This spring, I removed relocated, and resealed a lot of the deck hardware using butyl rubber. While I had the hardware off, I also took the opportunity to seal up the balsa core around each hole. I was surprised that most of the holes in the deck weren’t sealed with epoxy–even the ones that were drilled at the factory. Luckily, I didn’t find too many spots where the core was damp.

I removed this anchor roller that was mounted at an odd angle and interfered with the mooring lines on the port side. I also replaced the aluminum 8-inch cleat with a 10-inch stainless cleat.
I used an allen wrench mounted on a drill to remove the balsa core around the holes, then filled them with MAS Epoxy’s “Gluzilla”
This two-part thickened epoxy in a tube fits in a standard caulking gun. It comes with nozzles that mix the epoxy as you need it, so you can just cap the tube and put a new mixing tip on it when you want to use it again. It’s more expensive than standard epoxy, but the convenience and cleanliness are well worth the extra cost.
Here’s the bit I read about after I bent my Allen wrench multiple times. It’s a Dremel #115, and it works great for removing balsa core and plywood from around mounting holes. It is much easier to use than the Allen wrench in a drill, especially if there are any hard spots that can catch and bend the wrench as it spins. I used it when I replaced the deck cleat, as that has a plywood core for extra strength., and I’ll probably use it for the rest of the deck holes.
The new deck cleat in front of the old aluminum cleat. Plenty of room for the mooring pendant to pass through the center.
I was able to somewhat reuse the aft holes, but had to drill new forward holes. Here they are ready to be filled with epoxy, then re-drilled.
Someone installed this solar vent without sealing any of the balsa core. Luckily, almost all of the edges were dry. I removed the core past the mounting screws so that they would be seated in epoxy, too. I also filled those VHF cable holes (not sure why there were two).
Lifeline stanchion bases ready to be reinstalled in to re-drilled, epoxy sealed holes.

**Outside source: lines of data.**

DFT results

Q: What does DFT (r2SCAN) give for GaAlAsP [R3m] (plane: (0 0 1), along: 1 0 0)?
A: The ideal shear strength is 7.6 GPa and the shear strain corresponding to the ideal shear strength is 30 %.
Simulation summary

- Ca4PBr5 (space group C2/m), temperature: 300, bands: hse06, carriers: electrons, doping: 19: AMSET without the carriers' screening of phonons (r²SCAN's bands fitted to HSE06's, with spin-orbit coupling) electron mobility at 300 K (AMSET) 16 cm²/(V s), electron mobility μe at 300 K along the second-highest-mobility axis (AMSET) 20 cm²/(V s), relative contribution of polar optical phonons to electron scattering in the pure crystal at 300 K 97 %, inverse electron lifetime due to polar phonons in the impurity-free crystal at 300 K 189.6 per ps, AMSET carrier mobility at an n-type doping level of 10¹⁹ cm⁻³ and T = 300 K 12 cm²/(V s), electrical conductivity σ calculated with AMSET for 10¹⁹ cm⁻³ electron doping at 300 K 19 S/cm
- In4Sb2Se9 (space group P-3c1, no. 165): Boltzmann equation in r²SCAN r2SCAN BTE coherent share of κ_lat at 300 K 54.72 %, κL anisotropy (max/min) at 300 K from the r²SCAN phonon BTE 1.21, smallest eigenvalue of the κL tensor at 300 K (r2SCAN-BTE) 0.74 W m⁻¹ K⁻¹, ⟨Γ/ω⟩ (phonon BTE, r2SCAN, 300 K) 7.99 %, r2SCAN BTE lattice thermal conductivity at 300 K, averaged over x, y and z 0.79 W m⁻¹ K⁻¹
- Pu2Mo2C3 (space group C2/m, no. 12): Meep, on r²SCAN dense L/S contrast of the mask 95.1 %, best focus (BF) difference between two pitches on the photomask 6.4 nm
- olivine-type Mn2SiS4 (space group Pnma, no. 62): DFT (r2SCAN) maximum local moment m_max 4.34 μ_B, μ_0M_s 0.00 T, energetic preference for ferromagnetism over the lowest-lying alternative ordering -65 meV per magnetic atom
- Li2BiCo3O8 (space group P4332), no spin: r²SCAN+U ΔEf -1.45 eV/atom
- TiWB2 (space group Amm2, no. 38): DFT (r2SCAN) minimum over directions of the r2SCAN phonon-limited resistivity ρ at 300 K 10.93 μΩ·cm
- Mn2SnO4 (space group P4322): r²SCAN+U ΔEf -2.00 eV/atom
- ThTi2O6 (space group C2/m): BSE on r²SCAN linear dichroism in O K-edge XAS 2.85 Mb, Bethe-Salpeter exciton binding energy Eb of the first O 1s absorption peak 1.3 eV
- Ta6RhAu (space group Pm-3, no. 200): DFT (r2SCAN) minimum plasma frequency over all directions 3.18 eV, largest principal value of the plasma frequency tensor 3.18 eV, Drude plasma frequency for E ∥ a 3.18 eV, unscreened plasma frequency along b 3.18 eV, c-axis plasma frequency 3.18 eV, root mean square Fermi velocity 3.01 10⁵ m/s
- AlSe (space group P63/mmc), carriers: electrons, per-atom: 0.1: DFT-PBEsol superconducting transition temperature at a doping of 0.1 electrons per atom 5.5 K, Tc (anisotropic, 0.1 e⁻/atom doping) 5.6 K, electron-phonon coupling strength with 0.1 extra electrons per atom 0.75, ω_log at an electron doping of 0.1 e/atom 12.7 meV
- SrPd6Sn4 (space group P-6m2, no. 187), (10-12) face: r²SCAN+rVV10 surface formation energy 1.26 J m⁻²
- LaAg2Sb2 (space group Cmcm, no. 63): derived from Eliashberg theory (on r²SCAN's linear response, with PBEsol's spin-orbit correction) superconducting thermodynamic critical field Bc at T = 0 K 5 mT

I also replaced the water-soaked core in the cockpit hatch. I removed the hatch and took it home to work on it.

I cut the fiberglass off the bottom of this hatch using a Ryobi multi-tool. I then scraped all the soaked core out and ground the edges of the fiberglass to prepare it for the repair.
Here’s the finished fiberglass hatch cover. I used CoreMat to replace the balsa core (mostly because I already had it and options were limited during quarantine–but it is lighter and it won’t rot). It does soak up an incredible amount of resin, though.